(What to do):
Starting with the line containing "NaAuS (P63/mmc), relaxed in r2SCAN" and going on through the line containing "NaAuSe (P63/mmc), held on the lattice of NaAuTe, relaxed in LDA", return the lines of the data below exactly, and only those.
----- Records -----
Relaxed structures: NaAuTe

In NaAuTe, every Te atom was replaced by S or Se. Each began in the structure of NaAuTe, and the atoms and the lattice relaxed within its symmetry.

NaAuS (P63/mmc), relaxed in LDA (GPAW):
{"group": "P6_3/mmc", "cell": {"a": 4.182, "c": 7.782}, "sites": [["Au", "2c", "1/3", "2/3", 0.25], ["Na", "2a", 0, 0, 0], ["S", "2d", "1/3", "2/3", 0.75]]}

NaAuS (P63/mmc), relaxed in r2SCAN (GPAW):
{"group": "P6_3/mmc", "cell": {"a": 4.257, "c": 7.982}, "sites": [["Au", "2c", "1/3", "2/3", 0.25], ["Na", "2a", 0, 0, 0], ["S", "2d", "1/3", "2/3", 0.75]]}

NaAuSe (P63/mmc), relaxed in LDA (GPAW):
{"group": "P6_3/mmc", "cell": {"a": 4.363, "c": 7.834}, "sites": [["Au", "2c", "1/3", "2/3", 0.25], ["Na", "2a", 0, 0, 0], ["Se", "2d", "1/3", "2/3", 0.75]]}

NaAuSe (P63/mmc), relaxed in r2SCAN (GPAW):
{"group": "P6_3/mmc", "cell": {"a": 4.436, "c": 8.098}, "sites": [["Au", "2c", "1/3", "2/3", 0.25], ["Na", "2a", 0, 0, 0], ["Se", "2d", "1/3", "2/3", 0.75]]}

NaAuSe (P63/mmc), held on the lattice of NaAuTe, relaxed in PBEsol (Quantum ESPRESSO):
{"group": "P6_3/mmc", "cell": {"a": 4.651, "c": 8.386}, "sites": [["Au", "2c", "1/3", "2/3", 0.25], ["Na", "2a", 0, 0, 0], ["Se", "2d", "1/3", "2/3", 0.75]]}

NaAuSe (P63/mmc), held on the lattice of NaAuTe, relaxed in LDA (GPAW):
{"group": "P6_3/mmc", "cell": {"a": 4.589, "c": 8.13}, "sites": [["Au", "2c", "1/3", "2/3", 0.25], ["Na", "2a", 0, 0, 0], ["Se", "2d", "1/3", "2/3", 0.75]]}

NaAuSe (P63/mmc), held on the lattice of NaAuTe, relaxed in r2SCAN (GPAW):
{"group": "P6_3/mmc", "cell": {"a": 4.667, "c": 8.486}, "sites": [["Au", "2c", "1/3", "2/3", 0.25], ["Na", "2a", 0, 0, 0], ["Se", "2d", "1/3", "2/3", 0.75]]}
-----
(Result of the exercise):
NaAuS (P63/mmc), relaxed in r2SCAN (GPAW):
{"group": "P6_3/mmc", "cell": {"a": 4.257, "c": 7.982}, "sites": [["Au", "2c", "1/3", "2/3", 0.25], ["Na", "2a", 0, 0, 0], ["S", "2d", "1/3", "2/3", 0.75]]}

NaAuSe (P63/mmc), relaxed in LDA (GPAW):
{"group": "P6_3/mmc", "cell": {"a": 4.363, "c": 7.834}, "sites": [["Au", "2c", "1/3", "2/3", 0.25], ["Na", "2a", 0, 0, 0], ["Se", "2d", "1/3", "2/3", 0.75]]}

NaAuSe (P63/mmc), relaxed in r2SCAN (GPAW):
{"group": "P6_3/mmc", "cell": {"a": 4.436, "c": 8.098}, "sites": [["Au", "2c", "1/3", "2/3", 0.25], ["Na", "2a", 0, 0, 0], ["Se", "2d", "1/3", "2/3", 0.75]]}

NaAuSe (P63/mmc), held on the lattice of NaAuTe, relaxed in PBEsol (Quantum ESPRESSO):
{"group": "P6_3/mmc", "cell": {"a": 4.651, "c": 8.386}, "sites": [["Au", "2c", "1/3", "2/3", 0.25], ["Na", "2a", 0, 0, 0], ["Se", "2d", "1/3", "2/3", 0.75]]}

NaAuSe (P63/mmc), held on the lattice of NaAuTe, relaxed in LDA (GPAW):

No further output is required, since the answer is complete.